10.8. File Read

  • Works with both relative and absolute path

  • Fails when directory with file cannot be accessed

  • Fails when file cannot be accessed

  • Uses context manager

  • mode parameter to open() function is optional (defaults to mode='rt')

10.8.1. SetUp

>>> from pathlib import Path
>>> Path('/tmp/myfile.txt').unlink(missing_ok=True)
>>> Path('/tmp/myfile.txt').touch()
>>>
>>>
>>> DATA = """Sepal length,Sepal width,Petal length,Petal width,Species
... 5.8,2.7,5.1,1.9,virginica
... 5.1,3.5,1.4,0.2,setosa
... 5.7,2.8,4.1,1.3,versicolor
... 6.3,2.9,5.6,1.8,virginica
... 6.4,3.2,4.5,1.5,versicolor
... 4.7,3.2,1.3,0.2,setosa
... """

## Problems and tasks:
A – Using the file reading text above, state what the mode parameter of the open() function defaults to.
B – List all the column names in the first line of the DATA string in the file reading text.

## Dataset:

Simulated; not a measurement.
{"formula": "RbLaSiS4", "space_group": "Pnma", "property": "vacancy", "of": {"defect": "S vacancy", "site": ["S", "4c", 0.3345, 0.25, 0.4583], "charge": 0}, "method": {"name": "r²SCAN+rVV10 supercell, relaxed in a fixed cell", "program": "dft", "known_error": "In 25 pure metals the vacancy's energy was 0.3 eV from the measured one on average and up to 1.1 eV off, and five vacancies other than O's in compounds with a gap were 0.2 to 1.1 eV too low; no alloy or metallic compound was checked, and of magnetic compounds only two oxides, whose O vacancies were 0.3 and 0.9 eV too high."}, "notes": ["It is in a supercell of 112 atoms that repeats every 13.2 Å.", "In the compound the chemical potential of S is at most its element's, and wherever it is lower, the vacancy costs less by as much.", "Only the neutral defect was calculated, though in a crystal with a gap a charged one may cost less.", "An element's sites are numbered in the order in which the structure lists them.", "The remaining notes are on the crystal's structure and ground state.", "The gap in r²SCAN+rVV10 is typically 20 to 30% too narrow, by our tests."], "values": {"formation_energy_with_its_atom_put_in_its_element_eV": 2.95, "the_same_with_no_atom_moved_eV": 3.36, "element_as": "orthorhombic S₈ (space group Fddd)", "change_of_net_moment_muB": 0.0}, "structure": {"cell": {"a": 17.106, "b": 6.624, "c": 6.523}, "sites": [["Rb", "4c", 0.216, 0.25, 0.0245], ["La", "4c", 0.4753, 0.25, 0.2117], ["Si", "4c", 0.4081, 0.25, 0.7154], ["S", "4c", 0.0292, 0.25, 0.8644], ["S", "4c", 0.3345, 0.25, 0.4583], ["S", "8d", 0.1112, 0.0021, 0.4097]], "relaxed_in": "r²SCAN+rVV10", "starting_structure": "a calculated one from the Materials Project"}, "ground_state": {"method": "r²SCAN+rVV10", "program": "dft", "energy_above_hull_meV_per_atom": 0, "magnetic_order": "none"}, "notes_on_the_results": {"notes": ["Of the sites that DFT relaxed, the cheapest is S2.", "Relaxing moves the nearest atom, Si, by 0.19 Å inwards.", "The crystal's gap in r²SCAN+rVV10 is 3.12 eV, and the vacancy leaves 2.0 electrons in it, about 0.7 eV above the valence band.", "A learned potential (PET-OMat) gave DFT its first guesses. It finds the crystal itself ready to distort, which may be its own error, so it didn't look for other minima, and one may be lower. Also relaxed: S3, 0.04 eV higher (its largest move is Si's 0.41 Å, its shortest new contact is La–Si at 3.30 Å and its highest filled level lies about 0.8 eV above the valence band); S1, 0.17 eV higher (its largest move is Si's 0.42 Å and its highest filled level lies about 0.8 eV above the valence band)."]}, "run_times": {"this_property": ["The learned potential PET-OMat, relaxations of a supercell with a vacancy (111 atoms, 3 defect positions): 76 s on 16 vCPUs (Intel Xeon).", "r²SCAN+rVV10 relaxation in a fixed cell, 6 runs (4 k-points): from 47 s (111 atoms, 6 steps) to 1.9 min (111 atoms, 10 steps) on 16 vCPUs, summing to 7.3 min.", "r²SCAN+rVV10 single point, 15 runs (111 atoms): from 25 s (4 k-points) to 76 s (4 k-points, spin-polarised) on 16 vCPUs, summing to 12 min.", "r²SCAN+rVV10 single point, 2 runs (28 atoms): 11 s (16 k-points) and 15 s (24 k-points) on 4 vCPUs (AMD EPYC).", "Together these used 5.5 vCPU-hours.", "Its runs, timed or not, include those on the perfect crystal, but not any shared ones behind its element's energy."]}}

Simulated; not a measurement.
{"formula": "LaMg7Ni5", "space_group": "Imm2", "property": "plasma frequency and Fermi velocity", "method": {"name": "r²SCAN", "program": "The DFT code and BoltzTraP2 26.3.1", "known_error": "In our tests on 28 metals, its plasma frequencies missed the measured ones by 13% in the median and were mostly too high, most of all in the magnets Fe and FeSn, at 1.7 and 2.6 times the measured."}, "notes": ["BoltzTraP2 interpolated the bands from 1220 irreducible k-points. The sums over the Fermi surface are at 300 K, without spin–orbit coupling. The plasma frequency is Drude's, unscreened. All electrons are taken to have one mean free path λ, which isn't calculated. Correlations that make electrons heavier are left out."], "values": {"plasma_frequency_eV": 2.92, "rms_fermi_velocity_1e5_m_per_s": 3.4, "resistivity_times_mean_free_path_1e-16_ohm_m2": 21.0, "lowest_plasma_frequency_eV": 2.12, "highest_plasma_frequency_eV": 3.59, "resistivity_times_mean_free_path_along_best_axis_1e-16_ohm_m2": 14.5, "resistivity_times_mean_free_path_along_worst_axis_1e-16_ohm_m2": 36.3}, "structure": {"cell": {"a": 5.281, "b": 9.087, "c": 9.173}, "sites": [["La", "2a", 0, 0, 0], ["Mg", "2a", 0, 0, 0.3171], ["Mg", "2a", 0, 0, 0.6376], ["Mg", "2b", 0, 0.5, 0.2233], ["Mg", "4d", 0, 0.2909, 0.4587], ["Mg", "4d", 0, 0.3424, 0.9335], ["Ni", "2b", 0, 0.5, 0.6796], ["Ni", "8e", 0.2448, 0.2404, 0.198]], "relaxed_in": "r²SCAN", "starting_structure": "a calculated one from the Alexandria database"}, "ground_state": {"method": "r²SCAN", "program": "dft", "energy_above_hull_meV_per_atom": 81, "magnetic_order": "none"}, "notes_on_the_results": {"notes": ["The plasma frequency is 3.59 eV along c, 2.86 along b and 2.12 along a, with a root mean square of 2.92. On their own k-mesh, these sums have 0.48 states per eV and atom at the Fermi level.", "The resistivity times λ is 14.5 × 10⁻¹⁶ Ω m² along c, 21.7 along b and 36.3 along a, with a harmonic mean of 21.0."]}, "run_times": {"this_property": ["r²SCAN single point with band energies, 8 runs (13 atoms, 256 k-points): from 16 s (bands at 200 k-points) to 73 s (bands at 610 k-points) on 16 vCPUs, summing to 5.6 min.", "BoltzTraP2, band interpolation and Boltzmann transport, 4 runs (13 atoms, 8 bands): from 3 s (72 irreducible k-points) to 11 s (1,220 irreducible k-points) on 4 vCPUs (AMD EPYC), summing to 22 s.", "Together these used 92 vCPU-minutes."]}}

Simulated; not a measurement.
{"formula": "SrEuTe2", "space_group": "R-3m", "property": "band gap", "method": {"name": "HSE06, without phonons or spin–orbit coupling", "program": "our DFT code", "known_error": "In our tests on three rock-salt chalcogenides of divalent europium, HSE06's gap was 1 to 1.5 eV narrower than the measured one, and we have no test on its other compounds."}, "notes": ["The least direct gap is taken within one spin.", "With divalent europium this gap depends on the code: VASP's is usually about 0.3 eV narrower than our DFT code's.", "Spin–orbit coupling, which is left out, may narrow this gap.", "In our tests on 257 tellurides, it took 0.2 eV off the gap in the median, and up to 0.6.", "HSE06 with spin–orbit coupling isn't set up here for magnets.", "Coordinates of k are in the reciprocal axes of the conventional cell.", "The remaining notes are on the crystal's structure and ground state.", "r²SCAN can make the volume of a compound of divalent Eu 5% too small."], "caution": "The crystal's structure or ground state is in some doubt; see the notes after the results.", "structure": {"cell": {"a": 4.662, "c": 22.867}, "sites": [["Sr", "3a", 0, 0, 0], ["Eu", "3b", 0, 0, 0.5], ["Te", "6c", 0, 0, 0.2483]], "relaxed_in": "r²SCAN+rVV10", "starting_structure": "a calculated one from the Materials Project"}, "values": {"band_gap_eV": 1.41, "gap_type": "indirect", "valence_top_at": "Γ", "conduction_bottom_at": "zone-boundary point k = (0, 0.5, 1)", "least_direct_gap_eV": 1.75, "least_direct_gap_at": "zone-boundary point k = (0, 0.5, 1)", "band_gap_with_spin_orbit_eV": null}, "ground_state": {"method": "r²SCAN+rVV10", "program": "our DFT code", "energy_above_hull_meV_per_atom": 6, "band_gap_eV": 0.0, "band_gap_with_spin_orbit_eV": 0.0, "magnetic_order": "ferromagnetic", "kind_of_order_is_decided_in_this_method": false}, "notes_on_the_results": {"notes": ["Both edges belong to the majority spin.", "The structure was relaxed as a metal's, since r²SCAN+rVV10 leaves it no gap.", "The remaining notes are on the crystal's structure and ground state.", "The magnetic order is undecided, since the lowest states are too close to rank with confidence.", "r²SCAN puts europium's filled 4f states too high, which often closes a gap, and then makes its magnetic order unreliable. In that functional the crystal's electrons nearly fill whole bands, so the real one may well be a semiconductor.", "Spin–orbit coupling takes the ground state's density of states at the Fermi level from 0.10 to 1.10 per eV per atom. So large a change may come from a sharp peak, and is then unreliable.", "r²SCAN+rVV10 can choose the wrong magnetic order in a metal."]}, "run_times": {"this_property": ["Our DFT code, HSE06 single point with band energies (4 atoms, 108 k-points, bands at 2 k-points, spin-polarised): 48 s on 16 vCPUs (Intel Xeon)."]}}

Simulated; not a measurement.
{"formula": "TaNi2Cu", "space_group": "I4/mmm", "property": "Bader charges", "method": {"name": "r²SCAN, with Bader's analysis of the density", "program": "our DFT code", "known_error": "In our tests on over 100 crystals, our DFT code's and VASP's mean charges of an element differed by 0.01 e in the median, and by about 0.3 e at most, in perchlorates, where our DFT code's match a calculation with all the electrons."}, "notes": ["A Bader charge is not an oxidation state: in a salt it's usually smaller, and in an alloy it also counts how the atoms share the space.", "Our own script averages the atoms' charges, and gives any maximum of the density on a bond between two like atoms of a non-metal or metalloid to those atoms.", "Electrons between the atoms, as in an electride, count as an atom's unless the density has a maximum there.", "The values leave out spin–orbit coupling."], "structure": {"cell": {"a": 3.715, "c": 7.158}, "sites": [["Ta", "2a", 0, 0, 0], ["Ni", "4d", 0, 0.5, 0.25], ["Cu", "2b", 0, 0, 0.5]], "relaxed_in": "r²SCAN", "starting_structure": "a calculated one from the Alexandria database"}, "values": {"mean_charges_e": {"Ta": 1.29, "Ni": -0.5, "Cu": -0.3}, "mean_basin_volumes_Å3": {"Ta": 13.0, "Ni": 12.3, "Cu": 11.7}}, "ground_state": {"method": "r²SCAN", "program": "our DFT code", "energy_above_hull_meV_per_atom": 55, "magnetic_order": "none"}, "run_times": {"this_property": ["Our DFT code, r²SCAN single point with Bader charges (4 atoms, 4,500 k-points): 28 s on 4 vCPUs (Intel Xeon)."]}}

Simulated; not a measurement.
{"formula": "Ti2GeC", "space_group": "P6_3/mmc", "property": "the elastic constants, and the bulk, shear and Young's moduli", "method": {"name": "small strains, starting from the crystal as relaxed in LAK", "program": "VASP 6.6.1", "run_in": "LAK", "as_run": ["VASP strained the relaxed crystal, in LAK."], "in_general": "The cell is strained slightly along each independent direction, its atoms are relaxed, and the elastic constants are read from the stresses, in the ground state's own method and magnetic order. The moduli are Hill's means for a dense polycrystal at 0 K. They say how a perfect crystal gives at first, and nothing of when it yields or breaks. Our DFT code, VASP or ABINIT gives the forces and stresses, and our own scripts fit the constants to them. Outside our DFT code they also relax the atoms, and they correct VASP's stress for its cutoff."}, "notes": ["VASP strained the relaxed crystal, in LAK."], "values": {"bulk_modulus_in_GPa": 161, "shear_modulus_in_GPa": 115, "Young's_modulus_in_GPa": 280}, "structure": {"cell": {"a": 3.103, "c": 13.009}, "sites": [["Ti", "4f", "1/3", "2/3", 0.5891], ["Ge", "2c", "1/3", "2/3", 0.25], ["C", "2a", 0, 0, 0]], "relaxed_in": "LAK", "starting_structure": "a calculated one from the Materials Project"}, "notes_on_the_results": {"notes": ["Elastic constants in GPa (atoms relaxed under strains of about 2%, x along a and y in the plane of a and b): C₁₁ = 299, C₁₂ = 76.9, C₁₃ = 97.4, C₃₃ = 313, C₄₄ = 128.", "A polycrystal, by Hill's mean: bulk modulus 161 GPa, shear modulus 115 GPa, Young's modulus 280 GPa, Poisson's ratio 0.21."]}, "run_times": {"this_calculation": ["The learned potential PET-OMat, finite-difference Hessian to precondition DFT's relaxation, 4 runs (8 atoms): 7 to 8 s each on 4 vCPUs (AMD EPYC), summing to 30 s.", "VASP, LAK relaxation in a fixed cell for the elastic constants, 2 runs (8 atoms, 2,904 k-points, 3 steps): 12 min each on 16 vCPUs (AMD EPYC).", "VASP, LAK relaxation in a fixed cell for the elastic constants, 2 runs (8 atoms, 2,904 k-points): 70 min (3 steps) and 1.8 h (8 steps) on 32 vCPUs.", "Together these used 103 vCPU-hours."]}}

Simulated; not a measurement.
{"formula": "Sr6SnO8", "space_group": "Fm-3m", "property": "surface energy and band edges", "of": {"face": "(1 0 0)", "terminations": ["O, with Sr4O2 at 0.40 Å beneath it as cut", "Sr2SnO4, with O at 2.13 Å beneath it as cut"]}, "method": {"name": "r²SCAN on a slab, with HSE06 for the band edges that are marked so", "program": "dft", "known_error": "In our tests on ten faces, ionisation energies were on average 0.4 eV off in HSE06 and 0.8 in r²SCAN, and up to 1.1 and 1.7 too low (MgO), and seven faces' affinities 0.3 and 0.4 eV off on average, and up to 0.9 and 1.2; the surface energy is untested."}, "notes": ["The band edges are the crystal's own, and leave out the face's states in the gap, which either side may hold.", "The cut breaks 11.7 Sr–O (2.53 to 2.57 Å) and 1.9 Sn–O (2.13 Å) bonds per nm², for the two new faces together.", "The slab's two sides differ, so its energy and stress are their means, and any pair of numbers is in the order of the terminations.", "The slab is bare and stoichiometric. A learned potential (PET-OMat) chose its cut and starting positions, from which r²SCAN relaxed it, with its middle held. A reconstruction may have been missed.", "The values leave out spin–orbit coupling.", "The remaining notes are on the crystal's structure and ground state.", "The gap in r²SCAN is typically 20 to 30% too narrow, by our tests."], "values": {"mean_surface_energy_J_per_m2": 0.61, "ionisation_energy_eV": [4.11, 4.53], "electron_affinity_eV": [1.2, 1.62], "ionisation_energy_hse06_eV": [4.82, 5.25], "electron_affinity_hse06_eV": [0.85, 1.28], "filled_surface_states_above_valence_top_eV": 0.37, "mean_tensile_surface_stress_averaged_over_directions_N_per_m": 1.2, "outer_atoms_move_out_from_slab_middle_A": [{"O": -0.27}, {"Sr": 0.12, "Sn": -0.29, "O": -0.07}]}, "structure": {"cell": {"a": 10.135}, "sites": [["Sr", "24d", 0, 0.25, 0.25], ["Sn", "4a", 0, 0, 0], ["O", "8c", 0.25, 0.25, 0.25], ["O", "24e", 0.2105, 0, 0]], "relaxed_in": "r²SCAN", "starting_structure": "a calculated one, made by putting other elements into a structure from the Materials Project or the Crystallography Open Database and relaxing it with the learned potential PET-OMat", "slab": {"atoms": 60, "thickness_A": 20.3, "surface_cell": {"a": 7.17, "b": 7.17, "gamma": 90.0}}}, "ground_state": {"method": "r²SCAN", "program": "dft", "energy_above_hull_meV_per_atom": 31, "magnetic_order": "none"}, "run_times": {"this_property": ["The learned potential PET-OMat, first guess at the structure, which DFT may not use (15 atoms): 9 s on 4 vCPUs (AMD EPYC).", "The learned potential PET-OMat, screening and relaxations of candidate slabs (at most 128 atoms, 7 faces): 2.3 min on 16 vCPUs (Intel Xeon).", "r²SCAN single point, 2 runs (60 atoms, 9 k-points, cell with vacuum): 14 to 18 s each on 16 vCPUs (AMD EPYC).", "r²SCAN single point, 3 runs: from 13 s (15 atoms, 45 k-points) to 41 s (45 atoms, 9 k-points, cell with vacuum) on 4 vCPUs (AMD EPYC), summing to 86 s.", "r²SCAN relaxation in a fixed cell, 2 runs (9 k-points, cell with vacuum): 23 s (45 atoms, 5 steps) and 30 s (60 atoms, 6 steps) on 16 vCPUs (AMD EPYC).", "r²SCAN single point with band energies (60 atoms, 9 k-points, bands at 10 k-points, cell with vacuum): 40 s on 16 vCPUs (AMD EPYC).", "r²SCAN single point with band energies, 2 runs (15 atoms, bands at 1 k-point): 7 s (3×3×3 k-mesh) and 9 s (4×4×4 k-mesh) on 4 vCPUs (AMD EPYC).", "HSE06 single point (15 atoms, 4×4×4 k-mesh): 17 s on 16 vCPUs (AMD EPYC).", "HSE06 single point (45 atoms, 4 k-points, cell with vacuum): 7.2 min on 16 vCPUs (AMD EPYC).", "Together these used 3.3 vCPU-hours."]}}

## Outputs by task:
A – It defaults to mode='rt'.

B – Sepal length, Sepal width, Petal length, Petal width, Species